Yoga is now. That’s it. That’s all there is to know. Good night
and thank you.
Okay, it’s far more than that. But that sentence, Yoga is
now, is the whole thing boiled down to three words.
The problem is that “now” is a pretty hard concept to put
into practice in our daily lives. Have you ever tried to live in
the moment, right here, right now, with no distractions and
no other thoughts in your head? It’s difficult. That’s why a
man named Patanjali, who lived during the second century
BC, wrote the Yoga Sutras as a guide to yoga. “Yoga is now”

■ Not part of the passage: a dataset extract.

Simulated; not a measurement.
{"formula": "Ca3Rh4Sb4", "space_group": "Immm", "property": "orbital make-up of the electronic states", "method": {"name": "r²SCAN, with Löwdin's projections of the states", "program": "our DFT code", "known_error": "In our tests on 61 crystals, our DFT code and VASP agreed within 0.05 eV on a centre and 1 point on a share nine times in ten, but another choice of orbitals often changes a share by 10 to 60% of itself, and typically moves a centre by 0.1 eV, or by 0.3 for an early metal's d and 0.7 for a metal's p."}, "notes": ["Our DFT code projects the states on free atoms' orbitals, made orthogonal by Löwdin's method, and our own script averages over energy, so counts and shares are approximate.", "A shell's centre is the mean energy of the middle 80% of its filled states, over all its element's atoms, and its marks are the means around their 10% and 90% points. Its count includes its share of the bonds, so a formally empty shell has one too.", "Energies are from the Fermi level, and states are counted down to −12 eV, or −17 for Sb 5s and Sb 5p. A shell may have gaps between its marks, so its centre is a mean and needn't be a level. Weight in a distant band can pull a mark far out, and the centre too.", "Densities of states are of both spins, and are converged to about 5%, except beside narrow peaks and in dips. Those at the Fermi level are averaged over about 0.1 eV, so beside a steep edge they take in its tail.", "The rest of the states lies in shells that aren't named, such as most elements' outer s, or in no orbital, as between the atoms. Most metals' empty p shells aren't projected on, so their neighbours' counts and shares take in part of that weight.", "The empty d shell of Ca is projected on for the shares, and not for the counts.", "The d shell of Ca is wide enough to take in part of the neighbours' states, so its weight at the Fermi level can be too high.", "These states are calculated without spin–orbit coupling, which would split Sb 5p."], "values": {"filled_shells": {"Rh 4d": {"electrons_per_atom": 8.6, "centre_eV": -2.19, "lower_mark_eV": -4.2, "upper_mark_eV": -0.7}, "Sb 5s": {"electrons_per_atom": 1.6, "centre_eV": -9.93, "lower_mark_eV": -10.8, "upper_mark_eV": -5.9}, "Sb 5p": {"electrons_per_atom": 3.8, "centre_eV": -3.34, "lower_mark_eV": -5.1, "upper_mark_eV": -0.8}}, "states_at_the_fermi_level_per_eV_per_atom": 0.66, "mean_states_per_eV_per_atom_in_ranges_from_the_fermi_level": {"−1.5 to 0 eV": 0.95, "−0.3 to 0 eV": 0.66, "0 to 0.3 eV": 0.49, "0 to 1.5 eV": 0.41}, "shares_at_the_fermi_level_percent": {"Rh 4d": 48, "Sb 5p": 30, "Ca 3d": 14, "Sb 5s": 1, "the rest": 6}, "states_at_the_fermi_level_per_eV_per_atom_of_its_element": {"Ca 3d": 0.34, "Rh 4d": 0.88, "Sb 5s": 0.027, "Sb 5p": 0.54}}, "structure": {"cell": {"a": 4.367, "b": 7.421, "c": 14.263}, "sites": [["Ca", "2a", 0, 0, 0], ["Ca", "4j", 0.5, 0, 0.374], ["Rh", "8l", 0, 0.3027, 0.3215], ["Sb", "4h", 0, 0.2003, 0.5], ["Sb", "4i", 0, 0, 0.2202]], "relaxed_in": "r²SCAN", "starting_structure": "a calculated one from the Alexandria database"}, "ground_state": {"method": "r²SCAN", "program": "our DFT code", "energy_above_hull_meV_per_atom": 65, "magnetic_order": "none"}, "notes_on_the_results": {"notes": ["Within 1.5 eV of the Fermi level the density of states, per eV and atom and averaged over about 0.1 eV, is highest (1.59) at −1.40 eV. It stays above half of that from −2.43 to −0.73 eV, which reaches beyond those 1.5 eV. Within 1.5 eV of the Fermi level it is lowest (0.33) at the upper end of that range."]}, "run_times": {"this_property": ["Our DFT code, r²SCAN single point with density of states, 2 runs (11 atoms, 9×9×9 k-mesh, 16×16×16 k-mesh for the density of states): 89 s each on 16 vCPUs (AMD EPYC).", "Of these, the runs added for the analysis of the shells (methods run: r²SCAN) used 24 vCPU-minutes.", "Of these, the runs added for the analysis of the Fermi level (methods run: r²SCAN) used 24 vCPU-minutes.", "A calculation may also rest on runs that weren't added for it."]}}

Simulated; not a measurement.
{"formula": "YCo3Ge2", "space_group": "P6/mmm", "property": "optical response and colour of a metal", "method": {"name": "r²SCAN", "program": "dft", "known_error": "In our tests on 21 metals, its reflectance near 633 nm missed the measured one by 4 percentage points in the median, but by 19 to 28 in copper, TiN and AuAl₂, and in an earlier test by 38 in VN."}, "notes": ["The spectrum is that of independent particles, without local fields or spin–orbit coupling. The free electrons' damping isn't calculated, but taken as 0.1 eV. The transitions between bands are smeared by 0.1 eV, and their lifetimes, which would smooth peaks and dips, are left out.", "A reflectance is a flat surface's at normal incidence, and the colour is that of its mirror reflection in daylight. They and ε are means over polarisations. The film is free-standing and has that mean ε, and the sunlight is AM1.5G. The sphere is far smaller than the wavelength, and a value for a range is a mean over photon energy.", "The lowest plasmon is taken as the first energy at which ε₁ rises through zero with an ε₂ under 2, or under 5 if that zero is sharp. The strongest peak of energy loss can lie far higher. Over 8 eV ε₁ often grazes zero, so the plasmon can be many eV wide, and another zero could have counted. Its energy hasn't been tested against measurement.", "The remaining notes are on the crystal's structure and ground state.", "r²SCAN puts the magnetic metals Cr, Fe and Co too low in energy beside many of their compounds, so one that has been made can seem unstable, most of all where that element is among its competing phases."], "structure": {"cell": {"a": 5.253, "c": 3.59}, "sites": [["Y", "1a", 0, 0, 0], ["Co", "3g", 0.5, 0, 0.5], ["Ge", "2c", "1/3", "2/3", 0]], "relaxed_in": "r²SCAN", "starting_structure": "a calculated one from the Alexandria database"}, "values": {"unscreened_plasma_energy_of_free_electrons_eV": 4.35, "least_unscreened_plasma_energy_over_polarisations_eV": 2.45, "polarisation_of_plasmon_and_onset": "along c", "lowest_plasmon_eV": 17.75, "interband_onset_eV": null, "reflectance_percent": {"450 nm": 44, "550 nm": 44, "633 nm": 48, "650 nm": 49}, "permittivity_at_633_nm": {"ε1": -0.62, "ε2": 14}, "interband_ε2": {"0.5 eV": 51, "0.75 eV": 43, "1 eV": 31, "1.25 eV": 18, "1.5 eV": 18, "2 eV": 14, "3 eV": 11, "5 eV": 8.3}, "plasmonic_quality_−ε1/ε2_at_633_nm": 0.04, "colour_CIELAB": {"L*": 73, "a*": 2, "b*": 1, "C*": 2}, "sunlight_absorbed_by_an_opaque_piece_percent": 44, "daylight_through_a_10_nm_film_percent": 34, "width_of_hyperbolic_range_eV": 0.0, "absorption_of_a_small_sphere_in_water_um2_per_um3": {"400 to 700 nm": 18, "700 to 1350 nm": 6.2}, "mean_interband_ε2_from_800_to_2500_nm": 32}, "ground_state": {"method": "r²SCAN", "program": "dft", "energy_above_hull_meV_per_atom": 115, "magnetic_order": "none"}, "notes_on_the_results": {"notes": ["The free electrons' plasma energy is 4.35 eV (2.4 across c and 6.7 along c). The plasmon is given for light polarised along c, where the crystal conducts best. That polarisation's ε₁ first rises through zero at 3.43 eV, but with an ε₂ of 8.4 that is too damped to count as a plasmon. The lowest zero that is sharp, or has little loss, is the plasmon at 17.75 eV.", "Up to 8 eV, the mean ε₂ of the transitions between bands has a local peak of 12 at 4.3 eV. For light polarised along c, the ε₂ of the transitions between bands is already over 1 at 0.3 eV, the lowest energy that is looked at, so no onset is given. A clear window, in which it stays under 1 just above the plasmon, is looked for only where the plasmon lies under 5 eV.", "At 633 nm, depending on the polarisation, it reflects 45% across c and 54% along c, a contrast of 9 points.", "Between 0.5 and 5 eV, a small sphere of it in water absorbs with its most prominent peak at 3.52 eV, where its cross-section for each volume is 36 μm² per μm³ and ε is 1.2 + 7.1i. By 5 eV that cross-section has risen further, to 45. The sphere's plasmon needs ε₁ near −3.5 and a small ε₂.", "From 4.33 eV to 6.86 eV, ε₁ is negative for one polarisation and positive for another, and that is the widest of several such stretches. But to count as hyperbolic it has to be larger in size than ε₂ in both, and no such range is 0.05 eV wide. Within that stretch it comes nearest at 4.92 eV, where ε is 3.5 + 7.9i across c and −3.9 + 9.4i along c."]}, "run_times": {"this_property": ["r²SCAN single point with independent-particle optics (6 atoms, 768 k-points, 95 bands, k·p interpolation between the k-points): 1.9 min on 4 vCPUs (Intel Xeon)."]}}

is the first of his 196 sutras. But it’s only the beginning of
his teachings.
Patanjali, who is considered to be the founder of the
philosophy of yoga, defines yoga as the ability to cease
identification with the movements of the mind—in other
words, to “live in the now.” The literal translation of yoga is
“to yoke” or “union” or “to join.” Modern yogis translate this
as the union of the mind and the body. This is why when
most of us think of yoga, we think of Down Dog or fancy
balancing poses. Much of the work that we do in the physical
practice of yoga is meant to carry over into our mental states.

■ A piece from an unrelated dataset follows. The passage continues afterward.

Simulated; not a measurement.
{"formula": "Cu5AuGe2", "space_group": "I4/mmm", "property": "optical response and colour of a metal", "method": {"name": "r²SCAN", "program": "dft", "known_error": "In our tests on 21 metals, its reflectance near 633 nm missed the measured one by 4 percentage points in the median, but by 19 to 28 in copper, TiN and AuAl₂, and in an earlier test by 38 in VN."}, "notes": ["The spectrum is that of independent particles, without local fields or spin–orbit coupling. The free electrons' damping isn't calculated, but taken as 0.1 eV. The transitions between bands are smeared by 0.1 eV, and their lifetimes, which would smooth peaks and dips, are left out.", "A reflectance is a flat surface's at normal incidence, and the colour is that of its mirror reflection in daylight. They and ε are means over polarisations. The film is free-standing and has that mean ε, and the sunlight is AM1.5G. The sphere is far smaller than the wavelength, and a value for a range is a mean over photon energy. The dip is the lowest clear local minimum from 390 to 750 nm, and its place is only rough.", "r²SCAN puts the filled d bands of Cu too high, so any transitions from them begin too low, in a true metal by some tenths of an eV.", "The lowest plasmon is taken as the first energy at which ε₁ rises through zero with an ε₂ under 2, or under 5 if that zero is sharp. The strongest peak of energy loss can lie far higher. Over 8 eV ε₁ often grazes zero, so the plasmon can be many eV wide, and another zero could have counted. Its energy hasn't been tested against measurement."], "values": {"unscreened_plasma_energy_of_free_electrons_eV": 7.81, "polarisation_of_plasmon_and_onset": "none, as they are those of the mean ε", "lowest_plasmon_eV": 16.1, "interband_onset_eV": null, "reflectance_percent": {"450 nm": 47, "550 nm": 59, "633 nm": 82, "650 nm": 84}, "permittivity_at_633_nm": {"ε1": -14, "ε2": 6.2}, "dip_in_reflectance": {"wavelength_nm": 420, "reflectance_percent": 45}, "interband_ε2": {"0.5 eV": 63, "0.75 eV": 36, "1 eV": 38, "1.25 eV": 23, "1.5 eV": 12, "2 eV": 5.3, "3 eV": 11, "5 eV": 6.6}, "plasmonic_quality_−ε1/ε2_at_633_nm": 2.3, "colour_CIELAB": {"L*": 83, "a*": 11, "b*": 15, "C*": 19}, "sunlight_absorbed_by_an_opaque_piece_percent": 24, "daylight_through_a_10_nm_film_percent": 44, "width_of_hyperbolic_range_eV": 0.0, "absorption_of_a_small_sphere_in_water_um2_per_um3": {"400 to 700 nm": 23, "700 to 1350 nm": 1.8}, "mean_interband_ε2_from_800_to_2500_nm": 32}, "structure": {"cell": {"a": 5.37, "c": 7.434}, "sites": [["Cu", "2a", 0, 0, 0], ["Cu", "8f", 0.25, 0.25, 0.25], ["Au", "2b", 0, 0, 0.5], ["Ge", "4c", 0, 0.5, 0]], "relaxed_in": "r²SCAN", "starting_structure": "a calculated one from the Alexandria database"}, "ground_state": {"method": "r²SCAN", "program": "dft", "energy_above_hull_meV_per_atom": 109, "magnetic_order": "none"}, "notes_on_the_results": {"notes": ["With the transitions between bands, the lowest plasmon lies at 16.10 eV, where the mean ε₁ rises through zero and ε₂, with the free electrons' part, is 0.89.", "Up to 8 eV, the mean ε₂ of the transitions between bands has a local peak of 13 at 3.2 eV. It is already over 1 at 0.3 eV, the lowest energy that is looked at, so no onset is given. A clear window, in which it stays under 1 just above the plasmon, is looked for only where the plasmon lies under 5 eV.", "At 633 nm, depending on the polarisation, it reflects 84% across c and 78% along c, a contrast of 6 points.", "Between 0.5 and 5 eV, a small sphere of it in water absorbs with its most prominent peak at 2.31 eV, where its cross-section for each volume is 31 μm² per μm³ and ε is −4.6 + 7.7i for the polarisation that absorbs most. By 5 eV that cross-section has risen further, to 76. The sphere's plasmon needs ε₁ near −3.5 and a small ε₂.", "From 2.94 eV to 3.01 eV, ε₁ is negative for one polarisation and positive for another. But to count as hyperbolic it has to be larger in size than ε₂ in both, and no such range is 0.05 eV wide. Within that stretch it comes nearest at 2.96 eV, where ε is −0.90 + 11i across c and 0.06 + 11i along c."]}, "run_times": {"this_property": ["r²SCAN single point with independent-particle optics (8 atoms, 8×8×8 k-mesh, 107 bands, k·p interpolation between the k-points): 76 s on 4 vCPUs (AMD EPYC)."]}}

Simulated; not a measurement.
{"material": "amorphous Ge₇₃Si₁₁Zn₁₀Ti₆ oxide", "nominal_atomic_percent": {"Ge": 25.17, "O": 65.52, "Si": 3.79, "Ti": 2.07, "Zn": 3.45}, "how_its_cells_were_made": "The learned potential PET-MAD-S 1.6 cooled 6 melts of about 100 atoms (starting temperature 3200 to 3900 K) at 71 to 85 K/ps, with its pressure corrected to DFT's, to 45% of their starting temperature, and then to 300 K in a few ps. VASP, in r²SCAN+rVV10 without spin, then relaxed each glass's atoms and volume at 0 K. Springs kept the hot anions from pairing. So fast a quench leaves more disorder than a real glass has, and the composition may really crystallise or unmix.", "cell": "Number 2 of 6. One cell's values scatter about the glass's.", "atoms_in_the_cell": {"Ge": 25, "O": 66, "Si": 4, "Ti": 2, "Zn": 4}, "structure": {"method": "A learned potential's quench, last relaxed in r²SCAN+rVV10 by our DFT code.", "cubic_cell_side_angstrom": 11.326, "positions_angstrom": {"Ge": [[3.43, 7.63, 4.91], [3.2, 9.15, 0.28], [2.9, 3.7, 11.2], [5.8, 8.44, 10.19], [6.72, 5.24, 2.92], [9.12, 10.58, 6.73], [2.31, 1.42, 3.87], [7.35, 3.52, 0.49], [9.43, 5.09, 6.62], [5.2, 5.37, 9.98], [8.11, 7.16, 5.04], [1.98, 0.88, 0.73], [6.34, 0.33, 5.55], [4.82, 2.99, 2.02], [10.48, 11.22, 11.32], [7.0, 6.83, 7.91], [4.55, 2.89, 4.86], [2.21, 10.22, 5.59], [7.85, 10.4, 9.66], [5.63, 1.11, 8.37], [0.78, 6.77, 3.52], [9.93, 6.21, 9.44], [6.98, 9.65, 3.33], [0.66, 0.26, 7.89], [0.41, 8.87, 10.04]], "O": [[3.29, 1.69, 5.41], [8.33, 6.83, 9.11], [7.98, 8.25, 3.69], [10.38, 5.03, 8.14], [9.17, 0.19, 10.15], [2.26, 10.99, 4.04], [3.69, 7.97, 1.48], [10.08, 5.51, 11.02], [7.78, 5.11, 7.12], [6.15, 2.35, 1.11], [6.47, 4.31, 10.52], [5.59, 3.94, 3.35], [3.61, 4.62, 9.88], [8.07, 0.29, 5.84], [8.44, 9.81, 8.14], [1.96, 8.38, 10.65], [4.87, 7.55, 3.93], [10.01, 0.54, 1.5], [6.08, 8.26, 8.5], [10.77, 7.88, 3.76], [4.04, 1.87, 3.1], [4.71, 3.67, 6.42], [10.51, 10.52, 3.72], [10.71, 9.48, 0.02], [5.51, 11.31, 7.04], [7.58, 5.61, 4.35], [11.08, 7.51, 9.2], [0.61, 0.78, 10.96], [3.15, 6.23, 5.87], [0.92, 5.4, 4.62], [9.48, 9.19, 5.71], [5.92, 10.29, 4.54], [4.16, 1.86, 8.73], [0.98, 1.93, 8.29], [10.7, 3.9, 2.5], [3.14, 1.96, 11.29], [4.53, 9.57, 10.56], [6.57, 0.29, 9.67], [2.17, 7.78, 3.7], [0.4, 10.23, 8.96], [10.48, 0.33, 6.98], [6.09, 1.91, 4.89], [2.13, 11.21, 7.01], [7.04, 7.59, 6.32], [1.9, 4.05, 6.71], [1.22, 4.07, 0.07], [7.34, 9.16, 10.77], [2.64, 10.62, 1.02], [0.82, 2.22, 4.57], [9.64, 6.56, 5.72], [7.87, 4.55, 1.8], [8.0, 10.95, 2.81], [3.89, 4.24, 1.23], [5.68, 5.63, 8.31], [8.72, 2.8, 11.09], [0.61, 6.26, 1.86], [5.26, 6.9, 10.82], [1.52, 1.58, 2.25], [0.7, 9.33, 5.61], [10.14, 3.67, 5.87], [5.9, 6.41, 1.95], [7.0, 2.27, 8.08], [3.48, 9.06, 5.88], [3.17, 4.04, 4.3], [9.5, 1.66, 3.75], [5.95, 9.08, 2.05]], "Si": [[9.49, 0.23, 2.99], [2.33, 4.89, 5.39], [5.05, 7.75, 2.32], [10.74, 9.23, 4.66]], "Ti": [[10.65, 3.0, 4.08], [11.2, 4.85, 1.02]], "Zn": [[8.1, 1.98, 9.58], [3.06, 2.5, 7.31], [0.23, 3.35, 7.31], [6.3, 3.9, 7.3]]}}, "density": {"method": "The volume that VASP's r²SCAN+rVV10 gave after the learned potential's quench.", "known_error": "It was 4% from the measured density (root mean square) in 45 oxide glasses and dense films.", "g_per_cm3": 3.82}, "thermal_conductivity": {"method": "Calculated by the harmonic theory of Allen and Feldman, in r²SCAN+rVV10 without spin, by our plane-wave PAW DFT code. That relaxed the cell's atoms again at its volume, to 0.003 eV/Å, and found its force constants by perturbation theory, at 500 eV and Γ. They were interpolated to 4×4×4 wavevectors, with the long-ranged forces of the Born charges. A mode's diffusivity sums its couplings to the others by the heat flux, and we gave that sum's delta function a Gaussian's standard deviation of 1.1 meV, which is four spacings of the lower half of the modes. The modes have Bose–Einstein statistics, and the structure is frozen at every temperature. Anharmonicity, the long free paths of sound waves, any electrons' heat and a film's interfaces are left out.", "known_error": "It usually reads low, and it failed its check on films. For about 55 bulk oxide glasses at room temperature, it gave a median 0.8 of the measured value, and 0.65 to 1.1 for eight in ten. About a quarter of those were measured as diffusivities, which we multiplied by our own heat capacities. For 19 oxide and nitride films the median was 0.8 too, but that range was 0.5 to 1.6, and it predicted the changes between one laboratory's films no better than assuming none. In–Zn and In–Ga–Zn oxides read 0.45 to 0.75, and no oxide of Hf or Zr could be checked. Other temperatures are nearly unchecked, and the cold values can be much lower still, as Si₃N₄'s was at 100 K.", "at_300_k_w_per_m_k": 0.612, "along_x_y_and_z_at_300_k_w_per_m_k": [0.572, 0.662, 0.601], "by_temperature_w_per_m_k": {"100 K": 0.376, "150 K": 0.478, "200 K": 0.539, "250 K": 0.581, "300 K": 0.612, "400 K": 0.653, "500 K": 0.677, "600 K": 0.693}}, "dielectric_response": {"method": "Perturbation theory in r²SCAN+rVV10 by our DFT code, on a shifted 2×2×2 mesh, with the ions' part from the harmonic modes at Γ. One soft mode can dominate that part in a cell.", "known_error": "These weren't themselves checked against measurements. In 356 oxide cells both constants were a median 2% above those of a method in VASP, whose static constant erred by about 25% against measured oxides. That one was 1.6 to 1.8 times too high for five of nine films with much La or Zr, and only 0.4 to 0.6 of the four highest measured constants, those of Nb₂O₅, SrTa₂O₆, LaLuO₃ and a bismuth borate.", "electronic_dielectric_constant": 2.87, "static_dielectric_constant": 7.33, "mean_born_charges_e": {"Ge": 3.37, "O": -1.73, "Si": 3.35, "Ti": 4.25, "Zn": 2.06}}, "run_times": ["r²SCAN+rVV10 relaxation, perturbation theory with a field and Allen–Feldman sums in our DFT code (101 atoms): 637 s on 16 vCPUs (AMD EPYC)."]}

For example, if we hold a pose and work through some
discomfort in our thighs or our arms, then we learn to
understand that when we are faced with the pain that comes
from the difficult times in our lives, we have the strength to
get through it. The physical helps the mental and vice versa;
therefore, one cannot exist without the other, and that is why
we have yoga—or the union of the two.